Land Transfer Or Similar Taxes
Your province levies this tax whenever real estate changes hands. It's sometimes also called (ironically) a "welcome tax". They do literally get you coming and going! The amount of this tax is a percentage of the purchase price of your property, so the more expensive the property, the bigger the tax. Ask about Transfer Taxes in your province or the province you are moving to for full details.
Home Insurance
This insurance, especially fire, must take effect from the moment you are the owner of the home. It's all about protecting the investment for the lender -- and in this case it works for you too. Mortgage Life and Disability insurance. This is an especially good idea for young parents or anyone else with dependents. If anything should happen to either one of you, your home ownership won't be in jeopardy.

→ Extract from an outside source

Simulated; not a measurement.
{"formula": "Pd3P", "space_group": "Pnma", "property": "orbital make-up of the electronic states", "method": {"name": "r²SCAN, with Löwdin's projections of the states", "program": "our DFT code", "known_error": "In our tests on 61 crystals, our DFT code and VASP agreed within 0.05 eV on a centre and 1 point on a share nine times in ten, but another choice of orbitals often changes a share by 10 to 60% of itself, and typically moves a centre by 0.1 eV, or by 0.3 for an early metal's d and 0.7 for a metal's p."}, "notes": ["Our DFT code projects the states on free atoms' orbitals, made orthogonal by Löwdin's method, and our own script averages over energy, so counts and shares are approximate.", "A shell's centre is the mean energy of the middle 80% of its filled states, over all its element's atoms, and its marks are the means around their 10% and 90% points. Its count includes its share of the bonds, so a formally empty shell has one too.", "Energies are from the Fermi level, and states are counted down to −12 eV, or −17 for P 3p. A shell may have gaps between its marks, so its centre is a mean and needn't be a level. Weight in a distant band can pull a mark far out, and the centre too.", "Densities of states are of both spins, and are converged to about 5%, except beside narrow peaks and in dips. Those at the Fermi level are averaged over about 0.1 eV, so beside a steep edge they take in its tail.", "The rest of the states lies in shells that aren't named, such as most elements' outer s, or in no orbital, as between the atoms. Most metals' empty p shells aren't projected on, so their neighbours' counts and shares take in part of that weight."], "caution": "The crystal's structure or ground state is in some doubt; see the notes after the results.", "structure": {"cell": {"a": 6.034, "b": 7.455, "c": 5.21}, "sites": [["Pd", "4c", 0.0277, 0.25, 0.1299], ["Pd", "8d", 0.1729, 0.0632, 0.6637], ["P", "4c", 0.3812, 0.25, 0.959]], "relaxed_in": "r²SCAN", "starting_structure": "a measured one from the Crystallography Open Database"}, "values": {"filled_shells": {"Pd 4d": {"electrons_per_atom": 9.2, "centre_eV": -3.32, "lower_mark_eV": -5.6, "upper_mark_eV": -1.5}, "P 3p": {"electrons_per_atom": 3.4, "centre_eV": -5.73, "lower_mark_eV": -7.4, "upper_mark_eV": -1.3}}, "states_at_the_fermi_level_per_eV_per_atom": 0.32, "mean_states_per_eV_per_atom_in_ranges_from_the_fermi_level": {"−1.5 to 0 eV": 0.54, "−0.3 to 0 eV": 0.34, "0 to 0.3 eV": 0.37, "0 to 1.5 eV": 0.34}, "shares_at_the_fermi_level_percent": {"Pd 4d": 52, "P 3p": 26, "the rest": 22}, "states_at_the_fermi_level_per_eV_per_atom_of_its_element": {"Pd 4d": 0.23, "P 3p": 0.33}}, "ground_state": {"method": "r²SCAN", "program": "our DFT code", "energy_above_hull_meV_per_atom": 0, "magnetic_order": "none"}, "notes_on_the_results": {"notes": ["Within 1.5 eV of the Fermi level the density of states, per eV and atom and averaged over about 0.1 eV, is highest (1.27) at the lower end of that range. Within 1.5 eV of the Fermi level it is lowest (0.29) at +1.25 eV.", "The remaining notes are on the crystal's structure and ground state.", "Learned potentials relaxed some other structures of this formula and put them higher, and DFT didn't calculate them, so one may still be lower."]}, "run_times": {"this_property": ["Our DFT code, r²SCAN single point with density of states (16 atoms, 210 k-points, 1,287-point k-mesh for the density of states): 42 s on 16 vCPUs (AMD EPYC)."]}}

The mortgage would be paid in full - immediately - on your behalf. You'll appreciate and need this peace of mind in a time of crisis, and you'll save your family the extra burden of wondering if they would need to sell their home (even while they're coping with a loss). Your Ontario mortgage broker can often help you find a policy that works for your situation.
Home Inspection Fee
This is the fee you owe the inspector you hired to check out the physical structure and mechanicals of your home before you decided to buy it.
Home Appraisal Fee
Your lender requires this appraisal before they hand over any mortgage money. Naturally, they want to be assured that the property is worth an investment of their monies, and naturally, the cost of this appraisal is passed on to you, the customer. This fee normally ranges between one and two hundred dollars - dependent upon location and complexity of the property.
The Survey
A legal survey of your land - its borders, perimeters, house placement, etc. -- is sometimes required by the lender, and will be performed by a professional surveyor. If you're lucky, a recent survey is already available; if not, a typical survey can cost you up to one thousand dollars. In the last few years, lenders have accepted title insurance (highly recommended anyway) in lieu of a survey document.
Title Insurance
This covers a myriad number of oddball situations that could threaten your title to the property. Title insurance is much less costly than a new survey, for example, and would cover most survey concerns anyway. Most homebuyers now look at title insurance as a great way to protect their biggest investment!
Don't Forget GST
This tax is charged on all professional fees. There is no GST on the purchase price of a resale home. Legal Fees and Disbursements. Speak to your lawyer about their fee schedule. Typically between $1,000 & $1500.
Closing Day!
Today is the day legal title to the property changes hands. You've been busy packing, cleaning, and organizing the moving procedure at either end. The last thing you need to do is traipse down to the lawyer's office... but that's exactly what you'll have to do. Your lawyer will sit down with you, carefully go through a pile of papers for signing, point out closing costs. But a good mortgage broker can help you be well-prepared for all the things that happen before the new house keys are finally in your hand.